Vacuum system with 100% real-time facility state monitoring for deposition processes in semiconductor manufacturing. A machine-learning algorithm predicts the rest of useful life of the vacuum system until contamination gets critical.
© Kurt Fuchs / Fraunhofer IISB

Vacuum system with 100% real-time facility state monitoring for deposition processes in semiconductor manufacturing. A machine-learning algorithm predicts the rest of useful life of the vacuum system until contamination gets critical.

Picture series of an arc flash created at the Fraunhofer IISB arc fault test stand.
© Fraunhofer IISB

Picture series of an arc flash created at the Fraunhofer IISB arc fault test stand.

Application in component analysis

Complex power electronic systems require highly reliable components that interact smoothly. To ensure highest quality and to characterize the dynamic behavior of components, test specimens are electrically stimulated in order to provoke a measurable system response, which allows the derivation of relevant parameters.

The application of Cognitive Power Electronics 4.0 to this scenario allows it to go beyond state-of-the-art oscilloscope-based analysis: A new instrument was developed that uses artificially generated noise signals to fully characterise power electronic components in the frequency range. This allows the measurement of individual devices as well as system networks in real time at high currents and under voltages up to 1000 volts. By means of a special evaluation software, characteristic parameters and dynamic behavior can be determined very accurately.

Application in vacuum systems

In semiconductor manufacturing, many processes rely on sophisticated vacuum systems. The interaction between process equipment and vacuum system may be quite complex: e.g., in deposition processes, the vacuum system is contaminated from the running process.

The application of Cognitive Power Electronics 4.0 to this scenario allows the continuous collection and visualization of the electrical parameters from the power electronics inside the vacuum system, providing 100% real-time facility state monitoring to the process engineers. Beyond that, a machine-learning algorithm was trained to predict the rest of useful life of the vacuum system until contamination gets critical. Based on this prediction, safety is improved and maintenance actions can be planned in-line with upcoming processing schedules.

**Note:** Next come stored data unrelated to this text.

Computed values

| Formula | Symmetry | Case | Theory | Remark | Result |
|---|---|---|---|---|---|
| CdCl2-type nickelous chloride | - | -4.5% (0001) biaxial strain, out-of-plane dimension fixed | LDA+U | - | net magnetization 0.67 μB per atom |
| InGaSb2 | P3m1 | - | PBE | doubtful: it includes the strain energy of another functional's geometry | ΔEf -0.10 eV per atom |
| rocksalt argentous fluoride | - | (001) in-plane biaxial strain of +0.75% | PBE | - | E(ε) − E(0) 0.131 meV atom⁻¹; average in-plane normal stress (+ tensile, − compressive) 0.239 GPa |
| La2FeSnS6 | Fm-3m, no. 225 | - | HSEsol | - | largest local spin magnetic moment μ_spin 3.456 μB |
| Ga3AlAs3Sb | P3m1, no. 156 | (10-10) in-plane biaxial strain of +2.4% | PBEsol | - | c-axis lattice parameter 13.80 Å; volumetric mass density 4.819 g/cm³; mean distance to the closest neighbouring atom 2.505 Å; shortest Ga–X distance (X in the first shell) 2.486 Å; longest Ga–X distance (X = first-shell neighbor) 2.695 Å; ε⊥ (normal to the (10-10) plane) -1.469 % |
| ordered Sn0.5Ge2.5Pb2 | Imm2, no. 44 | - | PBEsol | - | ΔEf 0.22 eV per atom |
| cubic perovskite calcium ruthenium trioxide | - | lattice fixed to that of SrRuO3 | PBEsol | - | net magnetization 0.37 μB per atom |
| NbPtSe2Te2 | P2/m, no. 10 | lattice fixed to that of VPtSe2Te2 | PBE+D3(BJ) | - | near-Fermi-level density of states (DOS, window half-width ≈ 0.2 eV) 0.592 states/eV per atom |
| ordered In0.4Ga0.6N | C2, no. 5 | - | PET-MAD-S 1.6+D3(BJ) (machine-learned potential) | - | shear modulus (VRH average) 83.05 GPa; E_Hill 214.3 GPa; Poisson's ratio (Voigt–Reuss–Hill average) 0.290; empirical Vickers hardness estimate 12.54 GPa; longitudinal wave velocity of the polycrystalline aggregate 6.524 km/s; aggregate shear-wave velocity VS 3.546 km/s |
| PtCoNiAl | P4mm, no. 99 | - | PBEsol | - | atomic volume 12.1 Å^3/atom |
| Ni2PtCuAl2 | P-4m2, no. 115 | 10 GPa | r²SCAN | - | near-Fermi-level density of states (DOS, window half-width ≈ 0.2 eV) 0.559 states/eV per atom |
| Ga2O3 | R-3c | on the lattice of Sc2O3 | PBE | - | harmonic mean of the directional hole effective masses 1.593 mₑ |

Application in arc detection

The ongoing electrification of automobile auxiliaries imposes increasing power demands on the electric energy network. To reach these demands at reasonably low currents, an increasing number of 48 V loads is currently finding its way into vehicles. Opposed to the traditional 12 V energy networks, arc faults can occur in 48 V DC networks. These arc faults must be detected and eliminated before they can cause hazardous damage.

The application of Cognitive Power Electronics 4.0 to this scenario allows integrating arc detection functionality into electronic power distribution boxes: The load current is permanently monitored by the existing sensors of the power distribution box. A recurrent artificial neural network that was trained to detect the current frequency patterns of arc faults is executed in real-time by an FPGA. Once an arc fault occurs, the power distribution box can thus detect and safely eliminate it by disconnecting the respective load path from the power source.

Implementation scenarios for Cognitive Power Electronics 4.0

Actual implementations of Cognitive Power Electronics 4.0 may start modest by merely collecting and fusing data and providing it to other systems (“Power as a Sensor”). In more complex applications, Cognitive Power Electronics 4.0 analyses the collected data onboard and either monitors the overall system (“Power as a Monitor”), or takes action in system control (“Power as a Brain”). Finally, systems with embedded Cognitive Power Electronics 4.0 can be connected with each other or with cloud systems (“Power as a Network”) and offer flexible and adaptive functionality (“Power as a Service”).

The latest developments by Fraunhofer IISB are presented at PCIM Europe, the international leading exhibition for power electronics, intelligent motion, renewable energy and energy management, taking place from 5 to 7 June 2018 in Nuremberg, Germany, at booth 6-339.